Reshape a DataFrame based on column value, and pad missing slices with zeros - pandas

I have a Pandas DataFrame which looks like:
ID
order
other_column_1
other_column_x
A
0
10
20
A
1
11
21
A
2
12
22
B
0
31
41
B
2
33
43
I want to reshape it to a 3D matrix with shape (#IDs, #order, #other columns). For the example above, it should be of shape (2, 3, 2).
The order column holds the order of the 2nd dimension, so slice ['A', 0, :] should be [10, 20] and ['A', 1, :] [11, 21] etc.

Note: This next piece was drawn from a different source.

DFT results

Cd3Zn3Se5Te (P3m1) by GW (G0W0@HSE06) -> calculated smallest direct gap 1.763 eV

The values of order are identical for all ID (0, 1, 2 in this case).
Trouble is, sometimes a slice is missing e.g. for 'B', the slice (order) '1' is missing, which I want to make it a slice pad with all 0's, to keep the shape consistent.
I think of pre-sorting the whole DataFrame by ID and order, loop over each ID , insert missing slices, and stack them together. However, the DataFrame is huge so I try to avoid global sort and loop if possible.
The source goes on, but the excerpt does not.